| Problem description |
Return the data below exactly, but only from the line containing "Experiment gives FeSb2S4" through the line containing "In experiments on Zr5Si3", with both of those lines included.
─── Data
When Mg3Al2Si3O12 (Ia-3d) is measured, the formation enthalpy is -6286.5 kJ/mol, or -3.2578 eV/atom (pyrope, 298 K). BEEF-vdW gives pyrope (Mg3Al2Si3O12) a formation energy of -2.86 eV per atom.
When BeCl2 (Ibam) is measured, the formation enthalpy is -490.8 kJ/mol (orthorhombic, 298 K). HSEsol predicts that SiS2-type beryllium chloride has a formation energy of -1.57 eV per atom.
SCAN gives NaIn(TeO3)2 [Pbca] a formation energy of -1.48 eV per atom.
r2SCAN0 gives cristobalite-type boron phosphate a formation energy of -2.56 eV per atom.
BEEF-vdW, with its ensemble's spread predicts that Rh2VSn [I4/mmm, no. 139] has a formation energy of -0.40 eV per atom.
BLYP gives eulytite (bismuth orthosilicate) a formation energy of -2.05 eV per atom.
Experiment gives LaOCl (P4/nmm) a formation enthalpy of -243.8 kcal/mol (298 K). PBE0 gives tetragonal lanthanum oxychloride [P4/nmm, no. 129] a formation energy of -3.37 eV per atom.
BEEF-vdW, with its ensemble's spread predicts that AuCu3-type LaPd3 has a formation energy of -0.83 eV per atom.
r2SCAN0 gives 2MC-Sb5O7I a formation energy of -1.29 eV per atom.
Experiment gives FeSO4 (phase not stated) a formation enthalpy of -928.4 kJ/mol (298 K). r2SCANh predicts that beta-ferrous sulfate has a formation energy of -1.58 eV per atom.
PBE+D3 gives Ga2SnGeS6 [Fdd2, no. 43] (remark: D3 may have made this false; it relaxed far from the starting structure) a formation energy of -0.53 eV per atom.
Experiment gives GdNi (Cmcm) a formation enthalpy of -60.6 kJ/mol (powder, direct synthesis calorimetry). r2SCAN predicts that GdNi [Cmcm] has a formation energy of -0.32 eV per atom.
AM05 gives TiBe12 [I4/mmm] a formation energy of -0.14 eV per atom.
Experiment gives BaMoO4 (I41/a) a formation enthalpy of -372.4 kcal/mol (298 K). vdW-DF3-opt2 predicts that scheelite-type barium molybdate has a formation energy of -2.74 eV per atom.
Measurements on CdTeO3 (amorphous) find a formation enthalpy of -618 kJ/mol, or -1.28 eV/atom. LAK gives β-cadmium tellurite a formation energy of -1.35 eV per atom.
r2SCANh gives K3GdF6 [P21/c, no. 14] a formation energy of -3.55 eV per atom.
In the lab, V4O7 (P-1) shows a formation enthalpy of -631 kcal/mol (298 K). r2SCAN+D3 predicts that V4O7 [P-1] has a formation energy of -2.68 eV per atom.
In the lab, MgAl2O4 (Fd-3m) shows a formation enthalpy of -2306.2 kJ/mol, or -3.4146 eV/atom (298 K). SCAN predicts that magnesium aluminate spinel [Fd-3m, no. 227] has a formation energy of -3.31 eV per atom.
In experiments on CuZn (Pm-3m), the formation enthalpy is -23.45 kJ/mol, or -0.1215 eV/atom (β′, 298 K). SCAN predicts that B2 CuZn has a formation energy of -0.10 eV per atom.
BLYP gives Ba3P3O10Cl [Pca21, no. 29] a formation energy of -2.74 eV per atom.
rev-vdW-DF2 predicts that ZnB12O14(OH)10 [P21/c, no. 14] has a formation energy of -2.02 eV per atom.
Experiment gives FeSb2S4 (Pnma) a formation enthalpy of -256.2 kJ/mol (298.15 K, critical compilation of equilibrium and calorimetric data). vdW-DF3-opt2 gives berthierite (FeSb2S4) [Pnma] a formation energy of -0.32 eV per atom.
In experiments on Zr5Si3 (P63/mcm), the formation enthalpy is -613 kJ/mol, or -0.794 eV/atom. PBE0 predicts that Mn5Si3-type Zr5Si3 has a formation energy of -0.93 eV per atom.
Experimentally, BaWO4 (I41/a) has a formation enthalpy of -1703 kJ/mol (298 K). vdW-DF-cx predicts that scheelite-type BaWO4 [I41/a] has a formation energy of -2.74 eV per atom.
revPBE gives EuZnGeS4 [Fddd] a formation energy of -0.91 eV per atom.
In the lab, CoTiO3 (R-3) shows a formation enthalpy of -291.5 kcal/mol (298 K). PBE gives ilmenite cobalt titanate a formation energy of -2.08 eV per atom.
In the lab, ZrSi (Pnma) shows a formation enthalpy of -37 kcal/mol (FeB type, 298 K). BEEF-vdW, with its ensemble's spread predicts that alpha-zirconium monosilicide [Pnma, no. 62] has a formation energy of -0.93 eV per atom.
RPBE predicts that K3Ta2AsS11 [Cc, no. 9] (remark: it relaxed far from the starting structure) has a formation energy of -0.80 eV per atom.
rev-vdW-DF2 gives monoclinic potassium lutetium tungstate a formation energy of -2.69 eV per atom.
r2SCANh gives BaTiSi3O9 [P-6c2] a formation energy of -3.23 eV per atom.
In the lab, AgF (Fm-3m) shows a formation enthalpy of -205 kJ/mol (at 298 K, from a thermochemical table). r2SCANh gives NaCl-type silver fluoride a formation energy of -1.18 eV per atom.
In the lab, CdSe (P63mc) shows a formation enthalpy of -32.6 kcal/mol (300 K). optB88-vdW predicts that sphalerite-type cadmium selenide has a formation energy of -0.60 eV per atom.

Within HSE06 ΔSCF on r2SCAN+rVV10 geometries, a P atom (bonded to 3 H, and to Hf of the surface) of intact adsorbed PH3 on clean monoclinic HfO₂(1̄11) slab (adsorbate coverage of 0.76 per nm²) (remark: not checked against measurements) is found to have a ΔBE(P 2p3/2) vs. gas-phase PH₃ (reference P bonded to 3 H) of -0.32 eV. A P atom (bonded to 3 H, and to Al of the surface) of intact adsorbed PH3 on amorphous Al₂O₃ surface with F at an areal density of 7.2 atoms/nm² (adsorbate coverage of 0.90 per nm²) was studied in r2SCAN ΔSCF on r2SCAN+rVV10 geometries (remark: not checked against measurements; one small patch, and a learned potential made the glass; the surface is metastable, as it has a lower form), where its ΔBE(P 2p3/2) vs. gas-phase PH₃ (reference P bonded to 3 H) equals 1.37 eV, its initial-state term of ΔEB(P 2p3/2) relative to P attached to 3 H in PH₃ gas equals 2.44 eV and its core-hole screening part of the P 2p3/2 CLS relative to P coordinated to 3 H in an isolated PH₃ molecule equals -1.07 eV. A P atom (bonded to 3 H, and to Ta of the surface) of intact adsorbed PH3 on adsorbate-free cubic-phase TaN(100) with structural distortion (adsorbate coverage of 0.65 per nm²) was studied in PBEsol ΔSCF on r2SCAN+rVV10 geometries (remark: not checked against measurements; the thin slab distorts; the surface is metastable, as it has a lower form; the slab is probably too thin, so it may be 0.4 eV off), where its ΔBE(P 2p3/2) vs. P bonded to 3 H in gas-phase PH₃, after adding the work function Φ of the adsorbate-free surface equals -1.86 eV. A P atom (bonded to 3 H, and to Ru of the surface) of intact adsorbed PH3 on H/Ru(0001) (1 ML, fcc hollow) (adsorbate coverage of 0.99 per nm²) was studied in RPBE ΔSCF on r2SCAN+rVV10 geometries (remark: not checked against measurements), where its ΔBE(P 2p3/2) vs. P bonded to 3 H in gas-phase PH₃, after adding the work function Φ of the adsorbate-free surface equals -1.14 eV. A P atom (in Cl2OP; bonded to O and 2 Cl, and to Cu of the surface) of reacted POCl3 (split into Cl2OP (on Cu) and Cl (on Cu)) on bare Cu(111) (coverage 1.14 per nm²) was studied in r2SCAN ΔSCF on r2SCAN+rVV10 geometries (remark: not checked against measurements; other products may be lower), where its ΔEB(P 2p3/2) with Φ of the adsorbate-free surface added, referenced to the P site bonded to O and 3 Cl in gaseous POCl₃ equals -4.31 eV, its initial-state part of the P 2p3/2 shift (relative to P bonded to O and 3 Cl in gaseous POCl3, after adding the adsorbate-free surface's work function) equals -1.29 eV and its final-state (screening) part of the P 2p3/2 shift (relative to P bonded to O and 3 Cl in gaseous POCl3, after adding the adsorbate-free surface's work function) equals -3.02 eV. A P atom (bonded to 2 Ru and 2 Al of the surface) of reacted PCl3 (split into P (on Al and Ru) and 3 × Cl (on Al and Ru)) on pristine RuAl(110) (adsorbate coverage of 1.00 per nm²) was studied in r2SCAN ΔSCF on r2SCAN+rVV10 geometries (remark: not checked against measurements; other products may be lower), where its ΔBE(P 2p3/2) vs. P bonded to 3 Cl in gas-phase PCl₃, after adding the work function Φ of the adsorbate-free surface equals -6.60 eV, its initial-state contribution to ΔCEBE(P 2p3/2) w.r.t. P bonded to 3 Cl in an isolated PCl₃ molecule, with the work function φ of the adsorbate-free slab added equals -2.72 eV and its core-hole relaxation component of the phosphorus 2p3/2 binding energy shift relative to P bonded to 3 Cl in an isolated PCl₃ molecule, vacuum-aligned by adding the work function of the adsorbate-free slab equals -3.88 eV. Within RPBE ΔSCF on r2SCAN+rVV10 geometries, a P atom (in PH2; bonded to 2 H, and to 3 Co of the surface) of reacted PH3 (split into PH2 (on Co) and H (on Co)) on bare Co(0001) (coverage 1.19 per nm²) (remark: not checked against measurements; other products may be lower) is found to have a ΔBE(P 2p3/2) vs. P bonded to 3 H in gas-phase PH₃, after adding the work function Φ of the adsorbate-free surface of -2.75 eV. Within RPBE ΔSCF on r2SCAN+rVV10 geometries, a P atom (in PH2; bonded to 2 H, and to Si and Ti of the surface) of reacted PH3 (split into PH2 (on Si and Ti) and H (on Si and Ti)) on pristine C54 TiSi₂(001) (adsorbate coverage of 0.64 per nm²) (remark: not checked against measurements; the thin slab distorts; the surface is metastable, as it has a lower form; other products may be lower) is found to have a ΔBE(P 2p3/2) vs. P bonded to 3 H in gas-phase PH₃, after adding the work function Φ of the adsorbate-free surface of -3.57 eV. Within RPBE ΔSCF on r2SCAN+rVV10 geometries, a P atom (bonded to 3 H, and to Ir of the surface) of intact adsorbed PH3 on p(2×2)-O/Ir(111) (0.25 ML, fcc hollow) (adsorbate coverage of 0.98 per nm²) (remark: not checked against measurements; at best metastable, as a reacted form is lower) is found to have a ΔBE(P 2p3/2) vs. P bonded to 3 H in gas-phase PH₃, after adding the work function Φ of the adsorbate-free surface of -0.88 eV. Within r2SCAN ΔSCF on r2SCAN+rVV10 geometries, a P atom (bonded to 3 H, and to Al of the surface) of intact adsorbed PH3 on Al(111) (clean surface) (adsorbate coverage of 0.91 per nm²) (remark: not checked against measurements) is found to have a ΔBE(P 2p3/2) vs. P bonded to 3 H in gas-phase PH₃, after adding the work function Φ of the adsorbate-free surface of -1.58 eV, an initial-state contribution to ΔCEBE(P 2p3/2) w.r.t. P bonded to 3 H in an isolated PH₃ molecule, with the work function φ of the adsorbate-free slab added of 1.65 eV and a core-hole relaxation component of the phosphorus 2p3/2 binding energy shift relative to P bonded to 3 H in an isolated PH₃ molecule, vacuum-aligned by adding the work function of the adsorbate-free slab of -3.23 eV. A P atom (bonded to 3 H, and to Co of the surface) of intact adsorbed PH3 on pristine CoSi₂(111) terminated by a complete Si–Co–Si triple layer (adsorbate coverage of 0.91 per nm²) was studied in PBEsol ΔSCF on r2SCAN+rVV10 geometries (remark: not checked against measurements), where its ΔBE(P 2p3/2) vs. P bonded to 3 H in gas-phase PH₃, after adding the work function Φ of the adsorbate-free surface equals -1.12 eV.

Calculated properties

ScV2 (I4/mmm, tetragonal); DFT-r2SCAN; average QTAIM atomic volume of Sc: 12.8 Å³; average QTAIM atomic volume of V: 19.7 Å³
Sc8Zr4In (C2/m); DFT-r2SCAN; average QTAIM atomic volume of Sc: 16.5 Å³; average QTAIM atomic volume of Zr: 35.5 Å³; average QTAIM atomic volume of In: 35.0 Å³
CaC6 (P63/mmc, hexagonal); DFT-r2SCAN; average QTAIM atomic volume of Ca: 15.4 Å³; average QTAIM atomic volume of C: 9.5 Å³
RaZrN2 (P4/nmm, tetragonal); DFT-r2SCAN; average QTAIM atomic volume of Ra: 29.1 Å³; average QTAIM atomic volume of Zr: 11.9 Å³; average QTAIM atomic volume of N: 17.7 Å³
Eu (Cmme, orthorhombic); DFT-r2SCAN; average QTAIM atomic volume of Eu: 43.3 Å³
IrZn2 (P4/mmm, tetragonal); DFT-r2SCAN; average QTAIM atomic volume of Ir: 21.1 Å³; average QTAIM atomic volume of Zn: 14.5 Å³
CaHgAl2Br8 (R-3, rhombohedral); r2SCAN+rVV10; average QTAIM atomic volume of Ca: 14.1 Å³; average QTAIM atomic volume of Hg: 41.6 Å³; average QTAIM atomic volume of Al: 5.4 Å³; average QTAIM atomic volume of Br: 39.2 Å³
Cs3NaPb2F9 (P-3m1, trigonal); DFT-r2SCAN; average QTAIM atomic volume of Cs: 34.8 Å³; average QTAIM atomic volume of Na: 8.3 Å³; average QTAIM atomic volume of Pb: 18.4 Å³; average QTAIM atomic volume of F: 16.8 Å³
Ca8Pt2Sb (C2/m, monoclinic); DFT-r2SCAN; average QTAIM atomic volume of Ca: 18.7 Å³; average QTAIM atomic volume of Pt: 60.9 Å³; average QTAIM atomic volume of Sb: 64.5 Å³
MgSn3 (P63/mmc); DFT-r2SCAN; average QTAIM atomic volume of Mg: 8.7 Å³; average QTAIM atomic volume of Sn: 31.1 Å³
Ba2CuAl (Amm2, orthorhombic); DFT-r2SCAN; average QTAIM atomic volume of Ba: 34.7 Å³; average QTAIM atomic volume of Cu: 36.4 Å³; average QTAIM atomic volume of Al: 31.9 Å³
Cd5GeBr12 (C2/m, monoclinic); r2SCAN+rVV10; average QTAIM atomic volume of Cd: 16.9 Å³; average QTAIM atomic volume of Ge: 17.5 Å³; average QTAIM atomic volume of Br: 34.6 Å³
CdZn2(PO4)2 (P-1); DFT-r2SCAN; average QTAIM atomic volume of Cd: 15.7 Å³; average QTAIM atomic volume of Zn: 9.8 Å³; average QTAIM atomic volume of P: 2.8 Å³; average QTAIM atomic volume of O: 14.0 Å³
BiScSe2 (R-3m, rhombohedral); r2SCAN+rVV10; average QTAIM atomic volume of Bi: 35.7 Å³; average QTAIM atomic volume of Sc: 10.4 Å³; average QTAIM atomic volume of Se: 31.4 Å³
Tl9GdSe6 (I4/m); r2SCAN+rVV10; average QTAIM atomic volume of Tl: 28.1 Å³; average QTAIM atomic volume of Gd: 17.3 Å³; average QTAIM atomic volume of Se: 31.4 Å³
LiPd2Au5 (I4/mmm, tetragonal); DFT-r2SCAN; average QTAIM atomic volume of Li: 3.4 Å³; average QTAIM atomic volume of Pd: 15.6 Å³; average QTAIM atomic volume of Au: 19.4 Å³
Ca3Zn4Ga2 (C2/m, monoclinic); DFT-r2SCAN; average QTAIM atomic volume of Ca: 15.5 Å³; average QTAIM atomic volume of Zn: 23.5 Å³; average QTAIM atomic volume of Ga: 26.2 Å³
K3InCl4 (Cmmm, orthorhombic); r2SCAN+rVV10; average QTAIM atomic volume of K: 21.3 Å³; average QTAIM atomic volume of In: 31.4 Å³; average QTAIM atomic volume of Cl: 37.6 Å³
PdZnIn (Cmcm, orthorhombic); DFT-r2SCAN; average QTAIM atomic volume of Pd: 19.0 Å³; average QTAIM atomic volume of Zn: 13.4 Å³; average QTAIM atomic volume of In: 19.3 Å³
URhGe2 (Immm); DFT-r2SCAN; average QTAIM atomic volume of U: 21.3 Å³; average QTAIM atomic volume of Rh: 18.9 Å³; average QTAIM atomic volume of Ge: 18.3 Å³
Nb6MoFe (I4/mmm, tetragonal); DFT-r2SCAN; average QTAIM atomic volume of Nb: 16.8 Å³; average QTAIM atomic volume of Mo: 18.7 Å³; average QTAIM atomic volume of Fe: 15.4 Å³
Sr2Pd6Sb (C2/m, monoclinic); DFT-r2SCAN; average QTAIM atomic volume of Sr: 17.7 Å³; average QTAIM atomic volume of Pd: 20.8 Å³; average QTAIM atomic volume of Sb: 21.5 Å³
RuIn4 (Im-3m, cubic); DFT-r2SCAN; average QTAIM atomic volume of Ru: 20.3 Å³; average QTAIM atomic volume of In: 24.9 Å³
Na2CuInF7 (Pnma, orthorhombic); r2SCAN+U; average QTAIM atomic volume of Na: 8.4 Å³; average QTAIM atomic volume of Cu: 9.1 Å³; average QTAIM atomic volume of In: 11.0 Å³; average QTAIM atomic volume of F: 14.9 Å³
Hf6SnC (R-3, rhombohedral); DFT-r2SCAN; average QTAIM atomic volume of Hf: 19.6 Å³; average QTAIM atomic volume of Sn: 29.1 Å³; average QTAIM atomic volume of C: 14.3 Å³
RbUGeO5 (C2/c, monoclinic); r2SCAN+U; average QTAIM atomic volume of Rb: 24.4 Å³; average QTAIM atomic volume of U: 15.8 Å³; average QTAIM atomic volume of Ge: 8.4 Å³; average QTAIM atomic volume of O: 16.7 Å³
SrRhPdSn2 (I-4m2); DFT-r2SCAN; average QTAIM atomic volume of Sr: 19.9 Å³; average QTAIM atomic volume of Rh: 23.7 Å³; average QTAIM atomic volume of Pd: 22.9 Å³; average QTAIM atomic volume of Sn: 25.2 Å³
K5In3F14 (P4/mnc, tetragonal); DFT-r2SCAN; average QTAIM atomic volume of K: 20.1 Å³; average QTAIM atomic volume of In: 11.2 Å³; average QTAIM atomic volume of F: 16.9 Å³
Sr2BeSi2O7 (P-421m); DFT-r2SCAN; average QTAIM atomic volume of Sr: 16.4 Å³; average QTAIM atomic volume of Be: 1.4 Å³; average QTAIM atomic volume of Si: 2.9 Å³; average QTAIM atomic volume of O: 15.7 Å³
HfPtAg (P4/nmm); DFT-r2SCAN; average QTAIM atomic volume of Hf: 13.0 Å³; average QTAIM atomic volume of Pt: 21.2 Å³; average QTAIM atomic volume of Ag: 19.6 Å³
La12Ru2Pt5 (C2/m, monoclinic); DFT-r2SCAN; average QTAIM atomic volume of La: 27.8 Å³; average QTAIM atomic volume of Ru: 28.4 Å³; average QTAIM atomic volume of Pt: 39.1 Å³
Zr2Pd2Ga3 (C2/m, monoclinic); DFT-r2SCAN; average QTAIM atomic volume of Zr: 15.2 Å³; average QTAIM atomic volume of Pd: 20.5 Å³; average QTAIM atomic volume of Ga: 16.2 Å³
──────
| Output for this exercise |
Experiment gives FeSb2S4 (Pnma) a formation enthalpy of -256.2 kJ/mol (298.15 K, critical compilation of equilibrium and calorimetric data). vdW-DF3-opt2 gives berthierite (FeSb2S4) [Pnma] a formation energy of -0.32 eV per atom.
In experiments on Zr5Si3 (P63/mcm), the formation enthalpy is -613 kJ/mol, or -0.794 eV/atom. PBE0 predicts that Mn5Si3-type Zr5Si3 has a formation energy of -0.93 eV per atom.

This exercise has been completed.